With mounting frustration over their inability to stop the slow and steady march of Mitt Romney to the Republican nomination he has sought for so long, the putatively conservative candidates have happened upon a most un-conservative weapon to use against him: class warfare.
Mike Huckabee actually blazed this trail four years ago when he accurately pointed out that Romney “looks like the guy who laid you off.” There are, indeed, quite a lot of people around who feel that Romney laid them off; the Democratic party is gleefully squiring one of them around everywhere Romney goes to spread the bad word to eager reporters.
In an election where the #1 issue will almost certainly be the desperate need for jobs, being painted as a job destroyer is a potentially fatal blow. Or is it?
That depends entirely on what voters see Romney's job as being - at Bain Capital, and in the Oval Office.
First, let's talk about what Mitt Romney's job actually was when he made a fortune at Bain Capital - that is, what venture capitalists and corporate raiders actually try to do.

> [EXERCISE REQUIREMENTS]
1. Do these statements agree with the passage on Romney? Answer yes or no for each and quote the deciding words.
(a) Romney has sought the Republican nomination for a long time.
(b) The top issue in the election will almost certainly be taxes.
(c) Romney earned very little at Bain Capital.
2. According to the passage on Romney:
(a) What weapon have the putatively conservative candidates found to use against him?
(b) Who said that he "looks like the guy who laid you off"?
(c) Which party is taking a person who feels laid off by him everywhere he goes?
3. Which names made up of two capitalized words appear in the passage on Romney? List each once, in order of first appearance.

> [DATA EXCERPT]

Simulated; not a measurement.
{"formula": "RbPuGe2Cl8", "space_group": "P-1", "property": "magnetic ordering temperature, exchange couplings and magnons", "method": {"name": "r²SCAN+U (U = 1 eV on Pu) fit to collinear orders' energies, with a classical Monte Carlo", "program": "The DFT code and UppASD 6.0.2", "known_error": "Our tests had too few crystals with such spins to give its error."}, "notes": ["These values belong to the calculated collinear order, which may well not be the real one, and another order would have others.", "The couplings are from the energies of collinear orders, with the relaxed crystal held. 14 runs were made, in cells of up to 24 atoms. The k-meshes have 12 to 16 points.", "The Curie–Weiss temperature is much rougher than an ordering temperature, and can have the wrong sign where couplings compete.", "With the same couplings, quantum spins S would have mean-field and Curie–Weiss temperatures (S + 1)/S times as large as these classical ones.", "With a U the couplings and magnons may still be too strong. Classical spins order too low, which can hide that in the temperature.", "The remaining notes are on the crystal's structure and ground state.", "With spin–orbit coupling a gap in r²SCAN+U is usually too narrow, so it needn't be nearer the real one than the gap without.", "r²SCAN+U can choose the wrong magnetic order, or give one to a crystal that really has none."], "caution": "Some of these results are doubtful; see the notes after them.", "structure": {"cell": {"a": 6.086, "b": 6.897, "c": 9.35, "alpha": 84, "beta": 88.82, "gamma": 87.02}, "sites": [["Rb", "1a", 0, 0, 0], ["Pu", "1b", 0, 0, 0.5], ["Ge", "2i", 0.4796, 0.4624, 0.2642], ["Cl", "2i", 0.2248, 0.8219, 0.2976], ["Cl", "2i", 0.2532, 0.3326, 0.4615], ["Cl", "2i", 0.2813, 0.862, 0.7185], ["Cl", "2i", 0.2595, 0.3828, 0.0882]], "relaxed_in": "r²SCAN+U (U = 1 eV on Pu)", "starting_structure": "a calculated one from the Alexandria database"}, "values": {"curie_temperature_K": null}, "ground_state": {"method": "r²SCAN+U", "program": "dft", "energy_above_hull_meV_per_atom": 67, "magnetic_order": "ferromagnetic", "kind_of_order_is_decided_in_this_method": false}, "notes_on_the_results": {"notes": ["Because of the f moments of Pu, none of the figures below is given as a value.", "They are fitted to E = −Σ J e·e over pairs of unit vectors, so a positive J favours parallel spins. There are 4 couplings, out to 9.3 Å, which take in those of longer bonds. Of the couplings, 1 is too small to tell from none, and taken as none. The fit misses the energies by 0.00 meV per spin, where those energies span 0.19 meV per spin. The spins are Pu 5.0 μB, by the orders' net moments. Spin–orbit coupling is left out, and the functional describes the f moments of Pu badly, so what follows may be far from the truth.", "The chief couplings in meV, each with the first atom's number of such neighbours: Pu–Pu 0.00 (2 at 6.09 Å), 0.00 (2 at 6.90 Å), +0.09 (2 at 8.96 Å).", "All of one atom's couplings add up to: Pu +0.20 meV.", "In the model this order is stable against every small turn, so no spiral, canting or other order lies lower.", "In a classical Monte Carlo (UppASD) it orders at 0.19 K, against 0.76 K in mean field. In one direction its order has next to no stiffness, since its layers or chains are hardly coupled or since couplings cancel, and a lone layer or chain of such spins never quite orders. So the Monte Carlo's figure is only an estimate: the temperature at which the order spreads across the finite sample that was simulated, or across one of its layers. Whether and where the real crystal orders would depend on its anisotropy and on quantum fluctuations, which are left out. The Curie–Weiss temperature is +0.76 K for these classical spins.", "Magnons, by UppASD's linear spin-wave theory without anisotropy: their band is 0.15 meV wide, and the long waves depend too much on distant couplings to be settled.", "The remaining notes are on the crystal's structure and ground state.", "The ground state's moments on plutonium are the spins alone, without the orbital moments that spin–orbit coupling brings. The real moments on plutonium, and their order, may be quite different, or they may vanish.", "The magnetic order is undecided, since the lowest states are too close to rank with confidence."]}, "run_times": {"this_property": ["r²SCAN+U single point, 14 runs (24 atoms, spin-polarised): from 22 s (12 k-points) to 86 s (16 k-points) on 16 vCPUs, summing to 11 min.", "UppASD, classical Heisenberg Monte Carlo temperature scan with the model's ground state and spin waves (1 spin and 3 couplings per cell, supercells of some thousands of spins): 18 s on 16 vCPUs (AMD EPYC).", "Together these used 3.1 vCPU-hours."]}}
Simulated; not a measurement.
{"formula": "Tl2PbThS4", "space_group": "P2/m", "property": "relaxed structure and formation energy", "method": {"name": "r²SCAN+rVV10", "program": "our DFT code"}, "notes": ["A learned potential took the relaxation's first steps, and DFT finished it. No distortion of lower symmetry was looked for, except any that an order of spins or orbitals brings, so the crystal may be unstable against one.", "The values with spin–orbit coupling rest on a further run, with no atom moved. All the others leave it out. In our tests on ThN and ThTe, the coupling raised the formation energy by 0.01 eV per atom in our DFT code, but by 0.06 and 0.03 in VASP.", "The hull is built from a list of measured and predicted phases of these elements, in the same method. Most of those were relaxed by a learned potential and then loosely by DFT, which in a few left the potential's cell as it was.", "In our tests the cohesive energies of Th to Cm missed by up to 1 eV per atom.", "Without spin–orbit coupling, which lowers free atoms of Tl, Pb, Bi and Po, the cohesive energy is too high.", "A label such as Tl1 counts that element's sites, in the structure's order.", "The formation energy is relative to hcp Tl, fcc Pb, fcc Th and orthorhombic S₈.", "Our list of phases has no other structure of this formula, so none was compared.", "Thorium has no stable isotope, so this crystal is radioactive.", "Without spin–orbit coupling, the gap in r²SCAN+rVV10 of a compound of Pb, Bi or Po can be far wider than the real one, as it is in PbTe and Bi₂Te₃.", "With spin–orbit coupling a gap in r²SCAN+rVV10 is usually too narrow, so it needn't be nearer the real one than the gap without."], "values": {"formation_energy_eV_per_atom": -1.189, "energy_above_hull_meV_per_atom": 24, "cohesive_energy_eV_per_atom": 4.5, "band_gap_eV": 1.48, "gap_is_direct": false, "least_direct_gap_eV": 1.83, "density_g_per_cm3": 7.19, "volume_Å3_per_atom": 28.18, "magnetic_order": "none", "formation_energy_with_spin_orbit_eV_per_atom": -1.117, "band_gap_with_spin_orbit_eV": 1.14, "least_direct_gap_with_spin_orbit_eV": 1.48, "dimensions_of_bonding": 3, "is_polar": false, "nearest_neighbours_Å": {"Th–S": 2.75, "Pb–S": 2.95, "Tl–S": 3.15}, "neighbours": {"Tl1": "6 S (4 at 3.29 and 2 at 3.33 Å) [TlS₆ octahedron, angles 79 to 101°]", "Tl2": "6 S (2 at 3.15 and 4 at 3.17 Å) [TlS₆ octahedron, angles 78 to 102°]", "Pb": "6 S (4 at 2.95 and 2 at 2.96 Å) [PbS₆ octahedron, angles 83 to 97°]", "Th": "6 S (2 at 2.75 and 4 at 2.83 Å) [ThS₆ octahedron, angles 84 to 96°]", "S1": "1 Th at 2.75 Å, 2 Pb at 2.95 Å and 3 Tl (2 at 3.17 and 1 at 3.33 Å)", "S2": "2 Th at 2.83 Å, 1 Pb at 2.96 Å and 3 Tl (1 at 3.15 and 2 at 3.29 Å)"}, "lowest_mixture_of_other_formulas": [{"formula": "Tl4ThS4", "space_group": "C2/m", "share_of_atoms": 0.562, "formation_energy_eV_per_atom": -1.082, "structure_is_from": "Alexandria"}, {"formula": "PbS", "space_group": "Fm-3m", "share_of_atoms": 0.25, "formation_energy_eV_per_atom": -0.671, "structure_is_from": "the Materials Project"}, {"formula": "ThS2", "space_group": "Pnma", "share_of_atoms": 0.188, "formation_energy_eV_per_atom": -2.329, "structure_is_from": "the Materials Project"}], "energy_above_that_mixture_meV_per_atom": 24}, "structure": {"cell": {"a": 7.293, "b": 4.206, "c": 7.727, "beta": 107.97}, "sites": [["Tl", "1a", 0, 0, 0], ["Tl", "1e", 0.5, 0.5, 0], ["Pb", "1f", 0, 0.5, 0.5], ["Th", "1g", 0.5, 0, 0.5], ["S", "2m", 0.2576, 0, 0.7117], ["S", "2n", 0.2795, 0.5, 0.2926]], "relaxed_in": "r²SCAN+rVV10", "before_relaxation": {"source": "a calculated one from the Alexandria database", "space_group": "P2/m", "cell": {"a": 7.37, "b": 4.247, "c": 7.813, "beta": 107.92}, "sites": [["Tl", "1a", 0, 0, 0], ["Tl", "1e", 0.5, 0.5, 0], ["Pb", "1f", 0, 0.5, 0.5], ["Th", "1g", 0.5, 0, 0.5], ["S", "2m", 0.259, 0, 0.709], ["S", "2n", 0.2825, 0.5, 0.2959]]}}, "notes_on_the_results": {"notes": ["Through its 6 S, Tl1 shares edges with 6 Tl, 4 Pb and 2 Th, and corners with 6 Th. Through its 6 S, Tl2 shares edges with 6 Tl, 2 Pb and 4 Th, and corners with 6 Pb. Through its 6 S, Pb shares edges with 6 Tl, 2 Pb and 4 Th, and corners with 6 Tl. Through its 6 S, Th shares edges with 6 Tl, 4 Pb and 2 Th, and corners with 6 Tl.", "No moments survive from a start with parallel spins.", "The band gap is indirect, from the zone-boundary point k = (0.5, 0, −0.5) to the zone-boundary point k = (0.5, 0.5, −0.5). The least direct gap lies at Γ. Here k is in the reciprocal axes of the conventional cell."], "on_the_method": {"known_error": "On compounds with a large volume per atom in our tests, it missed measured formation enthalpies by 0.06 eV per atom and volumes by 1.7% on average. Its competing phases and elements may have used any of our builds. Put on one zero, their energies agreed within 0.13 meV per atom in nine of ten, but about one magnetic run in fifty ended in another state."}}, "run_times": {"relaxation_and_ground_state": ["The learned potential PET-MAD, first guess at the structure, which DFT may not use (8 atoms): 11 s on 4 vCPUs (AMD EPYC).", "Our DFT code, r²SCAN+rVV10 single point, 2 runs (8 atoms): 10 s (32 k-points) and 19 s (48 k-points, spin-polarised) on 4 vCPUs (Intel Xeon).", "Our DFT code, r²SCAN+rVV10 relaxation, 2 runs (8 atoms): 11 s (48 k-points, 6 steps) and 15 s (168 k-points, 4 steps) on 16 vCPUs (Intel Xeon).", "Our DFT code, r²SCAN+rVV10 single point with band energies (8 atoms, 48 k-points, bands at 109 k-points): 8 s on 16 vCPUs (Intel Xeon).", "Our DFT code, r²SCAN+rVV10 single point with band energies, 2 runs (8 atoms, 48 k-points): 12 s (bands at 10 k-points) and 17 s (bands at 37 k-points) on 4 vCPUs (Intel Xeon).", "Our DFT code, r²SCAN+rVV10+SOC single point with band energies, 2 runs (8 atoms, 32 k-points): 9 s (bands at 11 k-points) and 12 s (with a search for the band edges over many further k-points) on 16 vCPUs (Intel Xeon).", "Together these used 19 vCPU-minutes."]}}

> [ANSWERS TO THE TASKS]
1.
(a) Yes: "the Republican nomination he has sought for so long".
(b) No: "the #1 issue will almost certainly be the desperate need for jobs".
(c) No: "he made a fortune at Bain Capital".

2.
(a) Class warfare.
(b) Mike Huckabee.
(c) The Democratic party.

3. Mitt Romney, Mike Huckabee, Bain Capital, Oval Office